Back to private classes.

Public inheritace implements "has a" relationship. Private inheritance implements "implemented in terms of" relationship.

The effect of private inheritance is to allow the derived class to overide virtual methods, but the details (methods and data) of the base class are invisible to the user of the derived class.

There are a number of features that follow specific implementation patterns in C++, this is one of them.


Concerning my comment: Class data should never be public or protected, it should be private.
Hands up all those who think that MFC's CWnd class should have a public data member m_hWnd.
How more costly would it be if MFC's CWnd class had an inlined public member method GetHandle() that returned the window handle?
How much more flexible would it be if access to an MFC window handle were accessed through a method? Maybe a debug version could assert the validity of the handle value or a checked build assert the validity of the handle itself? You can't do any of that because someone thought it would be more efficient to make the data public 16 years ago.


That is entirely dependent on the problem being solved.
On noddy little apps it doesn't matter what you do.

I hate devs who make everything private and cause deriving to be a pain...
I hate shortcuts, they always come back to haunt you.

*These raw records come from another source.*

[r2SCAN on r2SCAN+rVV10 geometries] α-cristobalite SiO₂(101) surface with 4.9 single silanol groups per nm², surface O atom (bonded to Si, and to Si of the adsorbate; level with the adsorbate-free surface's top heavy atom) beside the adsorbed product of the step O-SiH(NMe2)2* + H → O-SiH(NMe2)(NMeCH2)* + H2 (earlier: SiH(NMe2)3 binds at O-H and loses NMe2 as HNMe2), adsorbed at an areal density of 0.61/nm² (remark: the product may have lower forms): ground-state q_Bader(O) = -1.63 e, Bader charge on O in the core-hole state, including the charge of the hole = -0.92 e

Simulation summary

Crystal  Symmetry  System  Method  Remark  Result  expt.
silicon(IV) oxide  Cc, monoclinic  at 9 GPa  HSE06@PBE  -  computed band gap 8.06 eV  SiO2 (phase not stated) at ambient pressure: band gap = 9.0 eV (300 K)
ordered Cd0.5Hg0.5S  P-4m2, tetragonal  -  PBEsol  -  G_VRH 16.60 GPa; Young's modulus (Voigt–Reuss–Hill average) 45.64 GPa; elastic tensor component C11 89.65 GPa; elastic tensor component C12 38.82 GPa; elastic tensor component C13 54.74 GPa  -
Al3N2P  P3m1, trigonal  -  PET-MAD-S 1.6 (machine-learned potential)  without LO-TO splitting  highest Γ-point phonon frequency 750 cm-1  -
Cu2SrSe2  I4/mmm, tetragonal  -  PET-OMAD-S (machine-learned potential)  -  V/N 19.4 Å^3/atom  -
aluminium nitride  -  -  HSE06@PBE  -  computed band gap 5.54 eV  band gap = 6.2 eV (2H, 300 K)
hexagonal trisodium phosphide  -  +2% biaxial strain in the (0001) plane, other dimensions held  PBEsol  -  nearest-neighbor distance averaged over all atoms 2.881 Å; shortest Na nearest-neighbour distance 2.876 Å; longest Na–neighbour distance in the first coordination sphere 3.260 Å  -
TaVC2  P-6m2  on the lattice of TaNbC2  r²SCAN  -  near-Fermi-level density of states (DOS, window half-width ≈ 0.2 eV) 0.351 states/eV per atom; Fermi velocity averaged over the Fermi surface 3.692 10⁵ m/s; spin polarization near EF 4.73 %; largest atomic spin magnetic moment 0.952 μB  -
cobalt monoaluminide  R-3m, rhombohedral  -  PET-OMAD-S (machine-learned potential)  -  K0 180 GPa  CoAl (Pm-3m): bulk modulus = 162 GPa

tetragonal MoSi₂, Cd at the Mo position | r2SCAN (remark: not checked against measurements) | lowest principal value of the force dipole tensor (positive when it dilates the crystal) 8.1 eV | middle principal value of the elastic dipole tensor Pij (positive = expands the crystal) 14.8 eV | elastic dipole tensor, max. principal value (> 0 for expansion) 14.8 eV
an antiparallel bilayer of SnSe2 on ZrSe2 in AbC AcB stacking, sites lettered from the bottom, anions in capitals, strained to a common lattice | rev-vdW-DF2 (remark: not checked against measurements) | VB edge position relative to E_vac on the upper side -5.782 eV | conduction band edge Ec relative to the vacuum level on the upper side -5.425 eV
benzaldehyde adsorbed on amorphous Si3N4 with 4.3 NH2 and 4.3 NH per nm², not dissociated, surface concentration 0.86E14 cm-2 | r²SCAN+rVV10 (remark: one small patch, and a learned potential made the glass; the surface is metastable, as it has a lower form; at best metastable, as a reacted form is lower in r2SCAN+rVV10) | closest H···O hydrogen-bonding contact, surface N-H as donor 2.03 Å
gaseous Te(vinyl)Cl⁻, doublet, anion of: chloro(vinyl)tellurium | ωB97X-D3(BJ) | r(Te-C) (center to ligand) 2.084 Å | Te–Cl distance 2.884 Å | C–Te–Cl angle 83 degrees
Al(CH₃CH(CH₂)CH₃)(CH₂CHCH₂) on the Al/Rh-terminated RhAl(110) surface | rev-vdW-DF2 | closest Al(ads)–Rh(surf) contact 2.55 Å | shortest Al_ads–Al_surf distance 2.85 Å | closest C(ads)–Rh(surf) contact 2.28 Å | longest Al–C bond in the adsorbed species 2.15 Å | max. C-C bond length (adsorbate) 1.54 Å
dissociation of gaseous SnCl into Sn and Cl atoms | CCSD(T)//ωB97X-D3(BJ) (remark: not checked against measurements; an atom's spin-orbit lowering may be too small) | BDE(0 K) 3.80 eV
vapor-phase ligand metathesis of MoF₆ with BCl₃ giving MoClF₅ and BCl₂F | CCSD(T)//ωB97X-D3(BJ) (remark: not checked against measurements; its basis overbinds saddles with such heavy atoms, so the barrier is probably too low) | enthalpy change at 298 K from the separated reactants to the singlet activated complex of step 1 of 2 67.7 kJ mol⁻¹
single gas-phase pair of neutral P and Cu atoms, lowest-lying state found, central collision (b = 0), energy in the centre-of-mass frame | scalar-relativistic PBE0 (remark: not checked against measurements) | minimum interatomic separation R_min in a collision at 1 eV 1.612 Å | minimum interatomic separation R_min in a collision at 3 eV 1.524 Å | minimum interatomic separation R_min in a collision at 10 eV 1.351 Å | minimum interatomic separation R_min in a collision at 30 eV 1.134 Å | minimum interatomic separation R_min in a collision at 100 eV 0.884 Å | minimum interatomic separation R_min in a collision at 300 eV 0.685 Å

Computed values

Formula  System  Theory  Mean bond length from Cr to the ligand's phenolic O [Å]  Mean bond length ⟨Cr–O_w⟩ [Å]  Number of hydrogen bonds donated to outer-sphere water molecules  n_HB accepted from outer-shell waters
aqueous-phase [Cr(C₆H₄O₂)(H₂O)₄]+  octahedral, quartet, ligand bound by 2 phenolic O; ligand, in any protonation state: catecholate  B3LYP-D4/C-PCM with 12 explicit outer waters  1.951  2.026  8  5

First-principles data

crystal	space group	system	method	remark	net spin moment of the cell [μB]	largest spin moment on one atom [μB]
Ca5P3H	P63/mcm, hexagonal	neutral Ca self-interstitial, periodic cell with 36 atoms	SOGGA	doubtful: the moment doesn't fit the electron count, so bands are partly filled on this k-mesh	1.165	0.082
TaSe3	P21/m, monoclinic	Fe substitutional on Ta (site 2 of 2), 1/8 substitution	HISS	-	3.429	3.777
CsSnGaF6	P1, triclinic	neutral Ga self-interstitial, periodic cell with 27 atoms	r2SCAN	-	1	0.236
In4N2PAs	P-42m, tetragonal	Si substitutional on P, 1/4 substitution	LDA	doubtful	0.180	0.042
SiGe	P63mc	neutral Si vacancy (site 1 of 3), 36-atom cell	TM	doubtful: the moment doesn't fit the electron count, so bands are partly filled on this k-mesh	0.629	0.143
CdSnSiO5	C2/c, monoclinic	Ga substitutional on Si, 1/4 substitution	BLYP	-	1	0.218
epsilon-CoSi	-	Be substitutional on Si, 6.25% Be doping	SOGGA	doubtful: the moment doesn't fit the electron count, so bands are partly filled on this k-mesh	1.402	0.144
ThTlTe2Cl	P-1, triclinic	Se substitutional on Cl, 1/6 substitution	r2SCAN	doubtful: the moment doesn't fit the electron count, so bands are partly filled on this k-mesh	0.679	0.220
DFT results

- zirconium tungsten sulfide (ZrWS₅) (Pc): r²SCAN+rVV10 formation energy -1.19 eV per atom
- CrMn2Pd (Fm-3m): DFT (r2SCAN) formation energy -0.23 eV per atom
- intermetallic NiIn₂ (Fm3̄m): DFT (r2SCAN) formation energy -0.19 eV per atom
- Sc₂GeS₃ (P3̄m1): DFT (r2SCAN) formation energy -1.40 eV per atom
- cobalt tungsten nitride (Co₃WN₅) (Cm): DFT (r2SCAN) formation energy -0.07 eV per atom
- ruthenium silicide (Ru₆Si) (Cmcm): DFT (r2SCAN) formation energy -0.15 eV per atom
- lanthanum gold indium oxide (LaAu₂InO₄) (P2₁2₁2₁): DFT (r2SCAN) formation energy -1.73 eV per atom
- nickel niobium fluoride (NiNbF₈) (P1): r²SCAN+U+rVV10 formation energy -2.73 eV per atom
- PbNaCs₄NS₃ (P1̄): DFT (r2SCAN) formation energy -1.00 eV per atom
- cobalt platinum gallium telluride (CoPtGa₂Te₆) (C2/m): r²SCAN+rVV10 formation energy -0.34 eV per atom
- gold ruthenium oxide (Au₂RuO₅) (Imma): DFT (r2SCAN) formation energy -0.50 eV per atom
- intermetallic Nb₂MoZn₆ (Cmc2₁): DFT (r2SCAN) formation energy -0.19 eV per atom
- Ta2MnCo5B2 (P4/mbm): DFT (r2SCAN) formation energy -0.39 eV per atom
- barium yttrium tin selenide (BaY₂SnSe₆) (P2₁/m): DFT (r2SCAN) formation energy -1.69 eV per atom
- gallium aluminum oxide (GaAl₃O₆) (R3): DFT (r2SCAN) formation energy -2.99 eV per atom
- intermetallic Mn₃CoNi₂ (R32): DFT (r2SCAN) formation energy -0.01 eV per atom
- Zn3NiFe8O16 (C2): r²SCAN+U formation energy -1.65 eV per atom
- tungsten germanide (W₄Ge₃) (I4/mmm): DFT (r2SCAN) formation energy 0.30 eV per atom
- BiSnCdAgSr₂ (P3m1): DFT (r2SCAN) formation energy -0.64 eV per atom
- intermetallic ScZn₂ (P6₃/mmc): DFT (r2SCAN) formation energy -0.39 eV per atom
- CrNbN (P4/nmm): DFT (r2SCAN) formation energy -0.82 eV per atom
- strontium calcium ruthenium arsenide (SrCaRu₄As₄) (Cmmm): DFT (r2SCAN) formation energy -0.74 eV per atom
- yttrium chromium germanide (Y₆CrGe) (P2₁/m): DFT (r2SCAN) formation energy -0.21 eV per atom
- silver palladium niobium oxide (AgPdNbO₄) (Ama2), no spin: DFT (r2SCAN) formation energy -1.63 eV per atom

Computed values

r2SCAN gives monoclinic Ga$_{3}$CuNiCo (space group P2/m) a ρ of 7.63 g/cm³, a decomposition energy (negative if stable) of 42 meV/atom, a cohesive energy (E$_{coh}$) of 3.86 eV atom⁻¹ and a density of states at the Fermi level of 0.45 per eV per atom.

r2SCAN gives orthorhombic CdMg$_{2}$ (space group Cmcm) a ρ of 4.18 g/cm³, a decomposition energy (negative if stable) of 16 meV/atom, a cohesive energy (E$_{coh}$) of 1.57 eV atom⁻¹ and a density of states at the Fermi level of 0.30 per eV per atom.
Computed values

With PBEsol, we obtain for NbTaW2 (space group P4/mmm) an orientationally averaged ρλ figure of merit of 6.644 10⁻¹⁶ Ω m², a ρ_0λ within the basal plane of 6.687 10⁻¹⁶ Ω m², a ρλ product along [001] of 6.561 10⁻¹⁶ Ω m², a ν_H of 0.353, a polycrystalline longitudinal sound velocity of 4.798 km s⁻¹ and a speed of sound (shear waves, polycrystal) of 2.284 km s⁻¹. Calculations on ellisite (Tl3AsS3) (space group R3m) with rSCAN yield a volume of 27.6 Å^3/atom. In the lab, it shows a volume of 26.41 Å³/atom (diffraction). Calculations on Ti3SnO8 (space group C2/m) (+2.4% biaxial strain in the (001) plane, other dimensions held) with LDA yield a direction-averaged hole mass m_h (harmonic mean) of 2.454 m₀ and an average in-plane stress (σ_xx + σ_yy)/2 (tensile > 0) of 11.94 GPa. Calculations on AuCu3-type ScIn3 (space group Pm-3m) (-2% biaxial strain in the (001) plane) with PBEsol yield a volume of 21.5 Å^3/atom. When unstrained ScIn3 (Pm-3m) is measured, the volume is 22.18 Å³/atom (diffraction). With PET-OMat-S (machine-learned potential), we obtain for Na2NiCl4 (space group I4_1/amd) (+1.5% (001) biaxial strain) a volume of 23.9 Å^3/atom. With HSE06@PBE, we obtain for HgZn3Se4 (space group P3m1) a calculated bandgap energy of 0.98 eV. With r2SCAN, we obtain for Hg2Cd2SeTe3 (space group Pmmm) a calculated bandgap energy of 0.00 eV. With PBEsol, we obtain for HfZr3O8 (space group Amm2) (-1.5% biaxial strain in the (010) plane) a volume of 10.8 Å^3/atom. Calculations on MnSbO3 (space group C2/c) (spins alternating (100) planes) with PBE yield a max. atomic spin moment m_s of 3.073 μB and a ΔE vs. FM start of 45.30 meV per Mn atom. With PBE, we obtain for HfMo3N4 (space group P2/m) (sheared by +6.75% between the [001] and [010] axes) a DOS near E_F (about ±0.2 eV) of 0.436 states/eV per atom, a strain energy of 34.73 meV/atom and a shear stress σ_s of 15.56 GPa. Calculations on WMoO6 (space group Pmn21) (+1% biaxial strain in the (010) plane) with r2SCAN+rVV10 yield a volume of 12.3 Å^3/atom. With PBE, we obtain for rutile VO2 (space group P42/mnm) (spins alternating (101) planes) a net magnetization of 0.00 μB/atom. With PBE, we obtain for Mg2CdZnO4 (space group P4/mmm) an a-axis length of 4.455 Å, a lattice parameter c of 4.455 Å, a density ρ of 5.453 g/cm^3, an avg. NN distance r_NN of 2.228 Å, a smallest first-neighbour distance of zinc of 2.228 Å and a distance from Zn to its farthest first-shell neighbor of 2.228 Å. With PBE, we obtain for AlScN2 (space group C2/m) an E_form of -1.45 eV atom⁻¹. With PBEsol, we obtain for Zr6C5 (space group C2/m) an E_form of -0.93 eV atom⁻¹. With EAM (force field), we obtain for L12 Ni3Pd (space group Pm-3m) a shear modulus (VRH average) of 62.61 GPa, a Hill-averaged Young's modulus of 165.8 GPa, a C11 of 204.1 GPa, a C12 of 133.6 GPa, a C44 of 91.96 GPa and a ν_H of 0.324. With r2SCAN+rVV10, we obtain for ZrTi4N5 (space group I4/m) (+2.4% strain applied along the [100] axis) a DOS near E_F (about ±0.2 eV) of 0.438 states/eV per atom. Calculations on L21 TiRu2Al with r2SCAN+rVV10 yield a bulk modulus of 232 GPa. Calculations on SiSn (space group P63mc) with PBEsol yield an energy relative to the P3m1 phase of -6.93 meV/atom. Calculations on Bi2Sb2Se3Te3 (space group Cm) with PET-MAD-S 1.6+D3(BJ) (machine-learned potential) yield a bulk modulus of 33 GPa. With LDA, we obtain for nitratine (sodium nitrate) (at 6 GPa) a lowest zone-centre optic mode frequency (negative when imaginary) of -51.00 cm⁻¹. With PBE, we obtain for Na4LiF5 (space group I4/mmm) a volume of 12.2 Å^3/atom. Calculations on SnMoS4 (space group P-6m2) with vdW-DF-C09 (remark: without LO-TO splitting) yield a highest phonon wavenumber at q = 0 (without LO–TO splitting) of 424 cm⁻¹. With PBE+D3(BJ), we obtain for ZnCl2 (zinc chloride) (space group R-3m) an energy relative to the Pna21 phase of 27.34 meV/atom.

{"compound": "MgLa2VO6(11-20) surface", "space_group": "#148", "system": "8.3 Å film", "method": "HSE06", "magnetization M [μB per atom]": 0.10}
{"compound": "alpha-cristobalite silicon dioxide(001) surface", "system": "5.3 Å film", "experimental value": "SiO2 (amorphous): mean surface energy = 0.26 J/m² (296 K, total surface energy, anhydrous, heat of solution)", "method": "HSE06", "surface energy γ [J/m2]": 2.14}
{"compound": "TiRhPtZn", "space_group": "#119", "method": "HSE06", "near-Fermi-level density of states (DOS, window half-width ≈ 0.2 eV) [states/eV per atom]": 0.275, "mean Fermi velocity ⟨vF⟩ [10⁵ m/s]": 7.331}
{"compound": "La2Cu3Ga", "space_group": "#69", "system": "substitutional palladium on the copper site (Pd_Cu) (site 2 of 2), 16.7% Pd", "method": "vdW-DF2", "near-Fermi-level density of states (DOS, window half-width ≈ 0.4 eV) [states/eV per atom]": 0.804}
{"compound": "ScAuSn", "system": "(10-10) film, about 8 Å thick (on the ordered crystal's own axes), with Cu for the outermost Au", "method": "PBEsol", "avg. NN distance rNN [angstrom]": 2.664, "vertical distance between the top and bottom atoms [angstrom]": 6.639, "nearest-neighbor distance between a substituted site and the rest of the film [angstrom]": 2.525}
{"compound": "Au6Cu7", "space_group": "R-3m", "method": "PBEsol", "K0 [GPa]": 165}
{"compound": "Ga3AlP2Sb2(11-20) surface", "space_group": "#156", "system": "10.2 Å film", "method": "PBEsol", "electron affinity χ [eV]": 4.03}
{"compound": "LaPd7As2", "space_group": "#139", "method": "MACE-MPA-0 (machine-learned potential)", "modulus of rigidity (Hill average) [GPa]": 30.37, "isotropic Young's modulus in the Voigt–Reuss–Hill (VRH) scheme [GPa]": 83.58, "elastic stiffness coefficient c11 [GPa]": 146.1, "elastic stiffness coefficient c12 [GPa]": 88.34, "elastic stiffness coefficient c13 [GPa]": 93.83, "elastic stiffness coefficient c33 [GPa]": 168.9}
{"compound": "Ti2RuB2", "space_group": "#127", "method": "PBEsol", "near-Fermi-level density of states (DOS, window half-width ≈ 0.2 eV) [states/eV per atom]": 0.207}
{"compound": "Ta2Rh2In(001) surface", "space_group": "#139", "system": "8.4 Å film", "method": "LDA", "remark": "doubtful: it includes the strain energy of another functional's geometry", "surface energy γ [J/m2]": 4.02}
{"compound": "VSn", "system": "(10-11)-oriented film, about 8 Å thick, with Pb for the outermost Sn", "method": "PBEsol", "E_vac − EF [eV]": 4.41}
{"compound": "baddeleyite-type titania", "system": "substitutional yttrium on the titanium site (Y_Ti), 25% Y", "method": "PBEsol", "cell length a [angstrom]": 4.944, "lattice constant b [angstrom]": 5.026, "length of lattice vector c [angstrom]": 5.226, "average distance from the dopant site to its 7 nearest neighbors [angstrom]": 2.305, "lattice volume change on a per-atom basis [%]": 11.77}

I'm not going to go and ask the car what color it is, I'll just look at it, and see for myself...there are definitely some cases in which even public data is acceptable.
You can only talk to an object by sending it a message--those are the rules in OO. C++ makes OO efficient by checking senders/receivers at runtime so it can perform the sending the message as efficiently as in C. Of course, not all C++ programs are object oriented, my statement doesn't apply to other domains.